A warranty is a contractual assurance from a seller to a buyer. It is a subsidiary or collateral provision to the main purpose of the agreement: the sale itself. The main purpose of a warranty is to apportion risk and liability between a buyer and a seller. Warranties protect a buyer by providing a possible price adjustment mechanism if a warranty proves to be false and, in the context of a sale of the business, by enabling a buyer to gather information on the business through a disclosure process.
A breach of warranty claim is an action for breach of contract and is subject to the normal legal requirements of proving loss. A party that breaches a warranty is only responsible for the loss and damage that is foreseeable as a result of the breach. The damages for which a seller is liable is the amount necessary to compensate the purchaser for any loss resulting from the breach.
A warranty is a statement by the seller about a particular aspect of the target company’s business. A breach of warranty will only give rise to a successful claim in damages if the buyer can show that the warranty was breached and that the effect of the breach was to reduce the value of the asset acquired. The onus is therefore on the buyer to show breach of contract and quantifiable loss. An indemnity is a promise to reimburse the buyer in respect of a particular type of liability, should it arise.

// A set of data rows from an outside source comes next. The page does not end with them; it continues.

B 7.171 18.247 11.254
N 0.906 18.718 11.254
B 4.72 18.719 11.254
B 2.268 19.19 11.254
N 9.894 19.19 11.254
N 7.443 19.662 11.254
B 11.256 19.662 11.254
N 10.44 8.812 14.443
N 5.537 16.36 14.449
B 5.808 17.775 14.443
N 4.719 18.718 14.442
B 4.991 0.321 14.479
N 8.803 0.321 14.525
B 2.541 0.793 14.534
N 6.352 0.792 14.483
N 3.902 1.264 14.511
B 6.625 2.208 14.531
B 4.174 2.681 14.545
N 7.987 2.68 14.545
N 5.536 3.151 14.547
N 0.635 4.096 14.534
B 8.261 4.097 14.547
N 9.623 4.568 14.524
B 3.357 5.042 14.549
N 7.172 5.039 14.549
B 0.906 5.513 14.504
N 2.268 5.984 14.506
B 9.897 5.984 14.494
B 7.446 6.455 14.536
N 11.257 6.455 14.453
N 8.806 6.926 14.486
B 2.54 7.399 14.506
N 6.355 7.397 14.546
B 0.09 7.869 14.452
N 3.902 7.87 14.531
N 1.451 8.341 14.455
B 9.08 8.34 14.488
N 7.989 9.283 14.521
B 1.723 9.754 14.499
N 3.084 10.227 14.532
B 10.711 10.225 14.489
N 0.634 10.698 14.492
B 8.262 10.697 14.541
N 9.622 11.17 14.514
B 0.906 12.111 14.538
N 2.268 12.586 14.548
B 9.894 12.584 14.545
N 11.256 13.057 14.547
B 4.992 13.529 14.542
N 8.805 13.53 14.545
B 2.541 14 14.545
N 6.354 14.003 14.525
N 3.903 14.474 14.518
N 1.452 14.945 14.545
B 9.076 14.945 14.536
B 6.626 15.417 14.489
N 10.438 15.417 14.549
B 4.176 15.888 14.483
N 7.987 15.889 14.492
B 1.725 16.359 14.529
N 3.086 16.831 14.482
B 10.71 16.831 14.546
N 0.635 17.303 14.541
B 8.259 17.304 14.489
N 9.62 17.775 14.522
B 3.358 18.246 14.479
N 7.17 18.247 14.45
B 0.907 18.718 14.546
N 2.269 19.189 14.514
B 9.893 19.19 14.543
B 7.441 19.662 14.486
B 0.089 1.266 14.574
N 1.452 1.736 14.564
B 9.076 1.738 14.554
N 10.438 2.209 14.572
B 1.723 3.154 14.557
N 3.085 3.624 14.552
B 10.712 3.627 14.551
B 5.809 4.569 14.563
N 4.72 5.511 14.558
B 4.992 6.927 14.556
B 6.628 8.812 14.553
B 4.174 9.284 14.553
N 5.537 9.756 14.57
B 5.809 11.17 14.576
B 3.357 11.641 14.558
N 7.172 11.643 14.565
N 4.72 12.115 14.569
B 7.443 13.057 14.552
B 0.09 14.471 14.559
N 11.255 19.661 14.564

The purpose of an indemnity is to provide guaranteed compensation to a buyer on a pound-for-pound basis in circumstances in which a breach of warranty would not necessarily give rise to a claim for damages or to provide a specific remedy that might not otherwise be legally available.
An indemnity is a contractual promise to accept liability for another’s loss. It is independent of the obligation of a third party to the beneficiary of the indemnity under which the loss arose.
An indemnity comes in the form of a contract by which the party providing the indemnity undertakes as an original and independent obligation to indemnify (make good) a loss. This means the right to recover one pound for every one pound of loss, as distinct from a collateral contract, which gives the innocent party the right to damages.
This gives much wider protection and, if drafted correctly, could cover all losses on a full indemnity basis for the party who has the benefit of it.